USC Shoah Foundation observes Yom HaShoah
Holocaust survivor Yetta Kane gave testimony of her lived experience in Poland.
Holocaust survivor Yetta Kane gave testimony of her lived experience in Poland.

USC community members gathered Monday afternoon at Leavey Library to mark the observance of Yom HaShoah, the Holocaust Memorial Day observed in Israel and by Jewish communities around the world commemorating not only the number of victims, but active resistance.
The event, “Dialogue Among the Generations,” was hosted by the USC Shoah Foundation and featured an intergenerational panel of speakers, including Holocaust survivor Yetta Kane and her granddaughter Emily Kane Miller.
German troops displaced Kane’s family in 1941, who spent time in a displaced persons camp before immigrating to Los Angeles in 1949. Kane’s story was archived by the Shoah Foundation in 1995 as part of their Visual History Archive, the world’s largest collection of video testimony from Holocaust survivors. The event opened up with a portion of the video testimonies by both Yetta and David Kane, her late husband, who explained why they decided to share their story.
“When our children were younger, we never talked about [the Holocaust] … We felt we did not want to burden them with our pain, with our agony,” Yetta Kane said in the video recording.
Eventually, as their children grew older, the Kanes thought it was important for future generations to know what their ancestors had gone through in order to carry on the legacy of Jewish survival.
“I came to the realization that I must do everything to perpetuate the memory of the Holocaust so it should never happen again. I must give this testimony. I must go out and speak. I must teach,” David Kane said in the video recording.
Yetta Kane said part of the reason she shares her experiences today is because she believes in the ability of people to heal from hurt and find kindness and love for one another, lest history repeat itself. Through sharing her story, she said she hoped to inspire compassion in people, and for them to help others as much as they can.
“We’re all God’s children. We all have the same needs, and we are able to always try to help another human being, because we don’t know [if] tomorrow, we’ll need help — to be inclusive, to be kind, to shine a light when there is darkness in any way we can and by helping another person,” Yetta Kane said.
Kane Miller said she has been extremely lucky to have had the opportunity to hear her family’s story since she was young.
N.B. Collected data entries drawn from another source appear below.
{"compound": "ordered PbS₀.₆Te₀.₄", "space_group": "R-3m, rhombohedral", "method": "DFT-LDA", "remark": "doubtful", "average electron effective mass [m_e]": 0.12}
{"compound": "LiAgUF8", "space_group": "I-4m2", "method": "r2SCAN meta-GGA", "remark": "doubtful", "average electron effective mass [m_e]": 7.15}
{"compound": "ordered SrSnSe₁.₅S₀.₅", "space_group": "Cm, monoclinic", "method": "r²SCAN-L", "average electron effective mass [m_e]": 0.18}
{"compound": "PdPtSe₂O₆", "space_group": "P-1, triclinic", "method": "mBEEF", "average electron effective mass [m_e]": 1.53}
{"compound": "InAlSe2", "space_group": "C2/c", "method": "r2SCAN meta-GGA", "average electron effective mass [m_e]": 0.26}
{"compound": "Al2SnSe", "space_group": "I-42d", "method": "HSE03", "average electron effective mass [m_e]": 0.10}
{"compound": "ordered Cd₀.₂Zn₀.₈Se₀.₇S₀.₁Te₀.₂", "space_group": "C2, monoclinic", "method": "DFT (PBEsol)", "average electron effective mass [m_e]": 0.08}
{"compound": "Ta₂Cr₂O₁₁", "space_group": "R-3m, rhombohedral", "system": "two-dimensional (2D) nanosheet, 1 ML", "method": "r²SCAN+D3(BJ)", "remark": "doubtful", "average electron effective mass [m_e]": 0.81}
{"compound": "ordered CdGeAs₀.₅P₁.₅", "space_group": "C2, monoclinic", "method": "r2SCAN meta-GGA", "average electron effective mass [m_e]": 0.08}
{"compound": "HfSnPtS₂Se₄", "space_group": "Cm, monoclinic", "method": "rev-vdW-DF2", "remark": "doubtful", "average electron effective mass [m_e]": 0.56}
{"compound": "Al₂MnWO₈", "space_group": "Cmmm, orthorhombic", "method": "AM05", "remark": "doubtful: the gap is so narrow that the bands may be inverted", "average electron effective mass [m_e]": 0.98}
{"compound": "Y₄Cu₄O₄Se₃S", "space_group": "I4mm, tetragonal", "method": "r2SCAN meta-GGA", "average electron effective mass [m_e]": 0.30}
{"compound": "titanium orthosilicate", "space_group": "P-42₁m, tetragonal", "method": "DFT (PBEsol)", "average electron effective mass [m_e]": 1.99}
{"compound": "Cs₂KMoBrCl₅", "space_group": "I4mm, tetragonal", "method": "DFT (PBEsol)", "remark": "doubtful", "average electron effective mass [m_e]": 1.74}
{"compound": "ordered Sr₀.₂Ca₀.₈S", "space_group": "C2/m, monoclinic", "method": "r2SCAN meta-GGA", "remark": "doubtful", "average electron effective mass [m_e]": 0.42}
{"compound": "Be₄SO₃", "space_group": "Imma, orthorhombic", "method": "MVS", "average electron effective mass [m_e]": 0.55}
Simulation summary

Formula & Space group & System & measured & Theory & Result \\
\hline
TiTaSb & I4/mmm & - & - & vdW-DF3-opt2 & electronic density of states near the Fermi level (within about 0.2 eV) 0.640 states/eV per atom \\
TaCrSiC3 & P3m1 & - & - & LDA & electronic density of states near the Fermi level (within about 0.2 eV) 0.481 states/eV per atom; spin polarization ratio near the Fermi energy 38.29 %; maximum local spin moment 1.551 μB \\
PtTe & R3̄m & +2.4% [11̄00] uniaxial strain & - & vdW-DF3-opt1 & electronic density of states near the Fermi level (within about 0.2 eV) 0.475 states/eV per atom; mean magnitude of the group velocity on the Fermi surface 7.842 10⁵ m/s \\
D03 Fe₃Al & - & (001) in-plane biaxial strain of +2%, no out-of-plane cell relaxation & unstrained Fe3Al (ordered bcc, Fm-3m): ordered moment = 2.14 μB (for Fe, Fe site with eight Fe neighbours) & SCAN & electronic density of states near the Fermi level (within about 0.2 eV) 0.802 states/eV per atom; mean magnitude of the group velocity on the Fermi surface 3.350 10⁵ m/s; spin polarization ratio near the Fermi energy -57.36 %; maximum local spin moment 2.639 μB; strain energy 7.949 meV per atom; avg. in-plane stress (+ = tension) 4.964 GPa \\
Computed values

DFT-LDA run on Sc2Se2Te (space group R-3m) finished: electron band mass = 0.74 m₀
PBE+D3(BJ) run on MgSn2ZnO4 (space group P4/nmm), at 4 GPa finished: electron band mass = 0.57 m₀
DFT-LDA run on CdO3P (space group R3), uniaxially strained by +2.4% along [0001], zero transverse strain (remark: doubtful) finished: electron band mass = 0.96 m₀
DFT (PBEsol) run on I3Y, 2D sheet finished: electron band mass = 1.35 m₀
revPBE run on GeS, 2D sheet, under an in-plane biaxial strain of -1.2% (remark: doubtful) finished: electron band mass = 0.46 m₀
GLLB-SC run on B6N5P (space group Cm), (001) in-plane biaxial strain of +2.4% finished: electron band mass = 0.51 m₀
SCAN run on defect chalcopyrite Ga2HgS4, +2% strain applied along the [001] axis finished: electron band mass = 0.21 m₀
DFT (PBE) run on SnSi4C5 (space group R3m), +1% biaxial strain in the (0001) plane finished: electron band mass = 0.38 m₀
DFT results

compound; space group; system; method; remark; result
W3Se2Te4; P-6m2; +2% biaxial strain in the (0001) plane; rev-vdW-DF2; -; "ΔE vs. the undeformed cell 9.892 meV per atom; half-trace of the in-plane stress tensor (compression negative) 3.167 GPa"
cubic Rb2NbCl6; Fm-3m; -; r2SCAN; -; bulk modulus 16 GPa
trigonal Al3InS4F4; P3m1; -; LDA; -; average electron effective mass 0.32 m_e
orthorhombic TaCuAl; Imma; -; HISS; -; "density of states within about 0.2 eV of the Fermi energy 0.386 states/eV per atom; Hill-averaged shear modulus GH 122.1 GPa; Hill-averaged Young's modulus 299.2 GPa; Poisson's ratio (Voigt–Reuss–Hill average) 0.225; longitudinal wave velocity of the polycrystalline aggregate 5.737 km/s; polycrystalline transverse sound velocity 3.416 km/s"
C2N2Se3; Pnma; at 2 GPa; rVV10; -; average electron effective mass 0.62 m_e
triclinic FeS6F2; P-1; ferromagnetic configuration; rev-vdW-DF2; -; average electron effective mass 2.57 m_e
orthorhombic NbPb2; Fddd; -; r2SCAN; -; density of states within about 0.4 eV of the Fermi energy 0.536 states/eV per atom
tetragonal CrPt6Ga; P4/mmm; -; PBEsol; -; "density of states within about 0.2 eV of the Fermi energy 1.105 states/eV per atom; DOS spin polarization near EF 47.81 %; largest local magnetic moment (spin contribution) 2.533 μB; magneto-crystalline anisotropy energy per atom (positive values indicate an easy axis) -0.121 meV per atom; uniaxial magnetocrystalline anisotropy constant Ku (positive for easy axis) -1.337 MJ/m³; local orbital moment on the most magnetic species 0.134 μB"
orthorhombic MoAu5; Cmmm; -; r2SCAN; not the ground state; V/N 17.6 Å^3/atom
orthorhombic Sc2CuAgTe4; Ima2; -; HSE06; -; calculated VBM–CBM gap 1.11 eV
monoclinic Sr2Fe2CP2; C2/m; -; MS-B86bl; doubtful: it includes the strain energy of another functional's geometry; enthalpy of formation -0.52 eV/atom
cubic Nb3W5; Im-3m; -; PET-OMat-S (machine-learned potential); without LO-TO splitting; highest Γ-point phonon frequency 258 cm-1
monoclinic Sr2SiTeSe3; P21/m; -; PBEsol; -; average electron effective mass 0.50 m_e
trigonal Pb2CdSnSe4; P3m1; -; PET-MAD-S 1.6 (machine-learned potential); -; V/N 35.8 Å^3/atom
orthorhombic Zr6FeCd5; Immm; -; PBEsol; -; lowest zone-center optical phonon frequency (negative if imaginary) 10.42 cm-1
L12 TiPd3; Pm-3m; -1.2% uniaxial deformation along [111]; LDA; -; "density of states within about 0.2 eV of the Fermi energy 0.545 states/eV per atom; ⟨vF⟩ 2.150 10⁵ m/s; ΔE vs. the undeformed cell 2.150 meV per atom; σ (uniaxial, tension positive) -4.109 GPa"
orthorhombic Ba2SrO3; Immm; ordered variant in Imm2; HSE06; -; V/N 19.8 Å^3/atom
monoclinic C10H6Ga2F4N4; C2/m; -1.5% uniaxial deformation along [001]; HISS; -; calculated Eg^dir 5.388 eV
Ta6PdSn; P3; -; HSEsol; doubtful: the average over energy may be far from the value at the Fermi level itself, and can even change the other way; density of states within about 0.4 eV of the Fermi energy 0.796 states/eV per atom
tetragonal NbMoF6; P4/mmm; -; vdW-DF-cx; -; net magnetization 0.42 μB per atom
Ta4BC; P4/mbm; -; optB86b-vdW; doubtful: it includes the strain energy of another functional's geometry; enthalpy of formation -0.37 eV/atom
hexagonal RhCu6Pt; P-6m2; -; HSE06; -; V/N 12.6 Å^3/atom
monoclinic MgVPO6; Cm; -; r2SCAN; doubtful; average electron effective mass 2.65 m_e
trigonal Li2CdSTe; P3m1; +1.5% (0001) biaxial strain; PBEsol; -; "harmonic average of the effective mass of holes over crystal directions 0.370 m_e; ΔE vs. the undeformed cell 2.108 meV per atom; half-trace of the in-plane stress tensor (compression negative) 1.030 GPa"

With DFT (r2SCAN), we obtain for MgAg2Ga (Fm-3m) an absorptive part of the interband relative permittivity at 0.5 eV of 25, an absorptive part of the interband relative permittivity at 0.75 eV of 15, an absorptive part of the interband relative permittivity at 1 eV of 4.5, an absorptive part of the interband relative permittivity at 1.25 eV of 2.2, an absorptive part of the interband relative permittivity at 1.5 eV of 3.0 and an absorptive part of the interband relative permittivity at 2 eV of 27.
With DFT (r2SCAN), we obtain for Ag4 Ba1 In1 (F-43m) an absorptive part of the interband relative permittivity at 3 eV of 6.8 and an absorptive part of the interband relative permittivity at 5 eV of 2.9.
Calculations on Au5 Cu1 Ga4 (C2/m) with DFT (r2SCAN) yield an absorptive part of the interband relative permittivity at 3 eV of 9.1 and an absorptive part of the interband relative permittivity at 5 eV of 4.8.
Calculations on C3 Lu2 Mo2 (C2/m) with DFT (r2SCAN) yield an absorptive part of the interband relative permittivity at 0.5 eV of 35, an absorptive part of the interband relative permittivity at 0.75 eV of 33, an absorptive part of the interband relative permittivity at 1 eV of 26, an absorptive part of the interband relative permittivity at 1.25 eV of 23, an absorptive part of the interband relative permittivity at 1.5 eV of 22 and an absorptive part of the interband relative permittivity at 2 eV of 15.
Calculations on Ca1 In2 Sb2 (R-3m) with r²SCAN+rVV10 yield an absorptive part of the interband relative permittivity at 0.5 eV of 0.02, an absorptive part of the interband relative permittivity at 0.75 eV of 0.30, an absorptive part of the interband relative permittivity at 1 eV of 1.6, an absorptive part of the interband relative permittivity at 1.25 eV of 2.4, an absorptive part of the interband relative permittivity at 1.5 eV of 4.6 and an absorptive part of the interband relative permittivity at 2 eV of 9.9.
With r²SCAN+rVV10, we obtain for Au1 Sb2 Sn3 (Immm) an absorptive part of the interband relative permittivity at 3 eV of 9.8 and an absorptive part of the interband relative permittivity at 5 eV of 3.6.
With r²SCAN+rVV10, we obtain for LaHoPdTe3 (P21/m) an absorptive part of the interband relative permittivity at 0.5 eV of 1.8, an absorptive part of the interband relative permittivity at 0.75 eV of 2.3, an absorptive part of the interband relative permittivity at 1 eV of 2.4, an absorptive part of the interband relative permittivity at 1.25 eV of 3.5, an absorptive part of the interband relative permittivity at 1.5 eV of 3.9 and an absorptive part of the interband relative permittivity at 2 eV of 8.1.
Calculations on Mg3 N1 Y3 (Fd-3m) with DFT (r2SCAN) yield an absorptive part of the interband relative permittivity at 0.5 eV of 54, an absorptive part of the interband relative permittivity at 0.75 eV of 48, an absorptive part of the interband relative permittivity at 1 eV of 38, an absorptive part of the interband relative permittivity at 1.25 eV of 31, an absorptive part of the interband relative permittivity at 1.5 eV of 25 and an absorptive part of the interband relative permittivity at 2 eV of 11.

Crystal; Symmetry; Theory; Result
triclinic CaCuIrO5; P-1; r2SCAN+U; "EFG Vzz (Ca) -1.99 ×10²¹ V/m²; quadrupole asymmetry parameter for calcium 0.70; absolute value of eQV_zz/h at the calcium nucleus 1.96 MHz; highest pure quadrupole resonance frequency of calcium 0.399 MHz; EFG Vzz (Cu) -14.6 ×10²¹ V/m²; quadrupole asymmetry parameter for copper 0.25"
tetragonal Zr2CN; P4/mmm; DFT-r2SCAN; "EFG Vzz (C) 0.08 ×10²¹ V/m²; quadrupole asymmetry parameter for carbon 0.00; EFG Vzz (N) -0.38 ×10²¹ V/m²; quadrupole asymmetry parameter for nitrogen 0.00; absolute value of eQV_zz/h at the nitrogen nucleus 0.188 MHz; highest pure quadrupole resonance frequency of nitrogen 0.141 MHz"
C18H18N2O6; P-1; r2SCAN+rVV10; "EFG Vzz (N) -7.96 ×10²¹ V/m²; quadrupole asymmetry parameter for nitrogen 0.28; absolute value of eQV_zz/h at the nitrogen nucleus 3.93 MHz; highest pure quadrupole resonance frequency of nitrogen 3.23 MHz"
hexagonal Y3RhAl3Sn2; P-62m; DFT-r2SCAN; "EFG Vzz (Y) 2.39 ×10²¹ V/m²; quadrupole asymmetry parameter for yttrium 0.12; EFG Vzz (Rh) 2.30 ×10²¹ V/m²; quadrupole asymmetry parameter for rhodium 0.00; EFG Vzz (Al) -2.77 ×10²¹ V/m²; quadrupole asymmetry parameter for aluminum 0.09"
rhombohedral BaNiCuGe; R3m; DFT-r2SCAN; "EFG Vzz (Ba) -19.1 ×10²¹ V/m²; quadrupole asymmetry parameter for barium 0.00; absolute value of eQV_zz/h at the barium nucleus 109 MHz; highest pure quadrupole resonance frequency of barium 54.5 MHz; EFG Vzz (Ni) 2.81 ×10²¹ V/m²; quadrupole asymmetry parameter for nickel 0.00"
orthorhombic MgRhSb; Pnma; DFT-r2SCAN; "EFG Vzz (Mg) -1.54 ×10²¹ V/m²; quadrupole asymmetry parameter for magnesium 0.70; absolute value of eQV_zz/h at the magnesium nucleus 7.39 MHz; highest pure quadrupole resonance frequency of magnesium 2.06 MHz; EFG Vzz (Rh) 6.46 ×10²¹ V/m²; quadrupole asymmetry parameter for rhodium 0.53"
monoclinic RhGe; P21/c; DFT-r2SCAN; "EFG Vzz (Rh) 3.95 ×10²¹ V/m²; quadrupole asymmetry parameter for rhodium 0.74; EFG Vzz (Ge) -8.36 ×10²¹ V/m²; quadrupole asymmetry parameter for germanium 0.82; absolute value of eQV_zz/h at the germanium nucleus 39.6 MHz; highest pure quadrupole resonance frequency of germanium 6.23 MHz"
tetragonal Zn8Al; I4/mmm; DFT-r2SCAN; "EFG Vzz (Al) -2.78 ×10²¹ V/m²; quadrupole asymmetry parameter for aluminum 0.00; absolute value of eQV_zz/h at the aluminum nucleus 9.87 MHz; highest pure quadrupole resonance frequency of aluminum 2.96 MHz"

Computed values

compound  symmetry  system  theory  remark  calculated least direct gap [eV]  experiment
trigonal Mg3Sb2  -  -  rev-vdW-DF2  -  1.10  -
cubic perovskite CaTiO3  -  -  SCAN  -  2.83  CaTiO3 (orthorhombic perovskite, Pnma): smallest direct gap 3.5 eV (Gamma-Gamma, approximate)
potassium oxide K2O2  Cmce  -  HSE  -  4.07  -
argyrodite-type Ag7AsS6  -  -  HSEsol  -  1.50  -
Cs2AgBiBr6  Fm-3m  on the r2SCAN+rVV10 structure  G₀W₀@r2SCAN  -  3.87  Cs2AgBiBr6 (Fm-3m): smallest direct gap 2.5 eV (film, optical absorption)
In2 Li2 S6 Si1  Cc  -  HSE  -  3.32  band gap 3.61 eV (powder)
brannerite-type MgV2O6  C2/m  -  HSEsol  it relaxed far from the starting structure  4.47  -
manganese tantalum oxide Mn3Ta2O8  I4_1/a  on the r2SCAN+U structure  TASK  -  3.11  -
Bi1 O8 Se2 V1  P2_1/c  on the r2SCAN structure  B3LYP  it relaxed far from the starting structure  4.00  -
orthorhombic Ag2CrO4  -  -  HSEsol  -  2.75  -
wolframite-type MgMoO4  P2/c  -  r2SCANh  -  3.82  MgMoO4 (C2/m): band gap 4.97 eV (single crystal, optical absorption edge)
K2Te  Fm-3m  on the r2SCAN+rVV10 structure  evGW0  -  4.32  -
NiNb2O6  Pbcn  -  r2SCANh  -  3.91  band gap 2.2 eV (columbite-type orthorhombic)
spinel ZnCo2O4  -  on the r2SCAN+U structure  DD-r2SCANH with spin-orbit coupling  -  3.87  ZnCo2O4 (Fd-3m): optical gap 2.26 eV (film, optical transmission)
orthorhombic CaZrO3  Pnma  -  DFT-LDA  -  4.05  -
marcasite-type RuAs2  Pnnm  on the r2SCAN structure  DD-r2SCANH with spin-orbit coupling  -  1.22  -
chalcopyrite ZnSnP2  I-42d  -  r2SCAN0  -  2.65  band gap 1.66 eV
defect chalcopyrite ZnGa2S4  I-4  -  r2SCAN0  -  4.60  -
NaV2O4  C2/c  -  B3LYP  -  1.70  -
chrysoberyl (BeAl2O4)  -  on the r2SCAN structure  G₀W₀@HSE06  -  10.34  band gap 9.0 eV (single crystal, 300 K, estimate from VUV reflection and luminescence excitation spectra)
beta-Nb3Br8  -  -  B3LYP  it relaxed far from the starting structure  1.64  optical gap 0.37 eV (layer-dimerized low-temperature phase, single crystal, FTIR transmission spectroscopy)
tetragonal TlInTe2  I4/mcm  on the r2SCAN+rVV10 structure  evGW0  -  1.47  -
K2AgIn3Se6  C2/c  on the r2SCAN+rVV10 structure  r2SCANh  -  2.17  -
antiferroelectric orthorhombic NaNbO3  Pbcm  on the r2SCAN structure  PBE0  -  4.62  smallest direct gap 4.45 eV (295 K, spectroscopic ellipsometry)
La-Pd-Bi compound LaPdBi  F-43m  -  DFT-LDA  -  0.56  -
Bi4 Ge1 Te7  P-3m1  -  B3LYP  it relaxed far from the starting structure  1.78  band gap 0.21 eV (powder, temperature dependence of resistivity in the intrinsic region)
Ba2 O15 P5 Rb1  Pc  on the r2SCAN structure  PBE0  -  7.94  -
stolzite (PbWO4)  -  on the r2SCAN structure  HSE  -  4.55  band gap 3.9 eV (scheelite)
RuO2  Pa-3  -  PBE0  -  2.22  -
In2 Li2 Se6 Si1  Cc  on the r2SCAN+rVV10 structure  mTASK  -  3.18  band gap 2.54 eV (powder)
wolframite-type MgWO4  P2/c  on the r2SCAN structure  G₀W₀@r2SCAN, plus r2SCAN's shift by spin-orbit coupling  -  5.42  band gap 4.06 eV (wolframite, monoclinic)
Cd1 Cs2 Ge3 S8  P2_12_12_1  -  r2SCAN+D3  -  2.74  band gap 3.38 eV (orthorhombic)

When tricarbonyl(2,3-dimethylbutadiene)ruthenium adsorbed on β-Si3N4(0001) with mixed OH/NH termination (6.0 and 6.0 groups per nm², respectively) (supercell area of 1.50 nm²) is calculated with r2SCAN+rVV10 (remark: the slab has a lower form), the change in the cell's dipole moment on adsorption (positive if its positive end points outward) is 0.31 e Å, the zero-point correction to the adsorption energy is 0.02 eV and the harmonic entropy of adsorption (250 °C, 1 bar) is -198 J/(mol K).
When HfI4 adsorbed on bare W(110) (1.13 nm² cell) is calculated with r2SCAN+rVV10, the change in the cell's dipole moment on adsorption (positive if its positive end points outward) is 0.63 e Å, the change in work function on adsorption is -1.01 eV, the zero-point correction to the adsorption energy is 0.01 eV and the harmonic entropy of adsorption (250 °C, 1 bar) is -196 J/(mol K).
We ran r2SCAN+rVV10 on H2O adsorbed on a full inhibitor layer of bis(dimethylamino)dimethylsilane (bound by SiMe2(NMe2)2 + H* → SiC4H12N* + C2H7N; 2.1 per nm²) on a-SiO2 (4.1 OH/nm²) (supercell area of 1.45 nm²) (remark: one patch of a glass that a learned potential made; the slab has a lower form) and found that its change in the cell's dipole moment on adsorption (positive if its positive end points outward) is 0.16 e Å, its zero-point correction to the adsorption energy is 0.11 eV and its harmonic entropy of adsorption (250 °C, 1 bar) is -163 J/(mol K).
When SiHCl3 adsorbed on a-Al2O3 (7.2 OH/nm²) (supercell area of 1.11 nm²) is calculated with r2SCAN+rVV10 (remark: includes a surface proton's move; one patch of a glass that a learned potential made; the slab has a lower form), the change in the cell's dipole moment on adsorption (positive if its positive end points outward) is -0.37 e Å, the zero-point correction to the adsorption energy is 0.08 eV and the harmonic entropy of adsorption (250 °C, 1 bar) is -182 J/(mol K).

When gaseous PI3 is calculated with PBE0-D3(BJ), the P-I internuclear separation (center-ligand) is 2.448 Å, the IAO partial charge of the central P atom is 0.19 e and the QTAIM charge on the central P is 0.40 e.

Her grandparents did not begin telling their stories until the ’90s, so she learned her history at the same time as her parents.
“Growing up as a grandchild of survivors has always been something that I felt very grateful for, something I feel very motivated by,” Kane Miller said. “God forbid something like this ever happened, or should ever happen, but I think there are so many of us that use it in a way to platform positivity and joy and hope.”
Jaxson Blum, a freshman studying international relations, became involved with the Shoah Foundation during his junior year of high school through a junior internship program before enrolling at USC. He said that people outside the Jewish community can still play an important role by listening to and sharing stories.
“I don’t come from a Jewish background. You know, these stories oftentimes went unnoticed in school,” said Blum. “[Testimony] is incredibly powerful, that someone across time can share their story with you without even knowing. With that comes a responsibility [of] how you continue to carry that story, even though it may not have started with you.”
Yom HaShoah is one of the two internationally recognized Holocaust remembrance days, the other being International Holocaust Remembrance Day. The international remembrance falls annually on Jan. 27, and was chosen by the United Nations in 2005 to mark the liberation of Auschwitz-Birkenau. In contrast, Yom HaShoah centers on the commemoration of survivors rather than liberators.
The date of Yom HaShoah was chosen in 1951 by Holocaust survivors living in Israel to mark the beginning of the Warsaw Ghetto Uprising, said Robert Williams, a speaker at the event and CEO and Finci-Viterbi chair of the Foundation. The Uprising was a 1943 resistance movement that started when 700 Jewish youth resisted the force of German troops to try to prevent the deportation of Jews to concentration camps.
“These origins matter. Yes, we must remember the sacrifices made by liberators to end the Second World War and the Holocaust, but we must also never forget that the victims and the survivors of the Holocaust were not passive witnesses to their fate,” said Williams. “Many Jews fought back, many resisted in other ways, and all had agency and innate humanity.”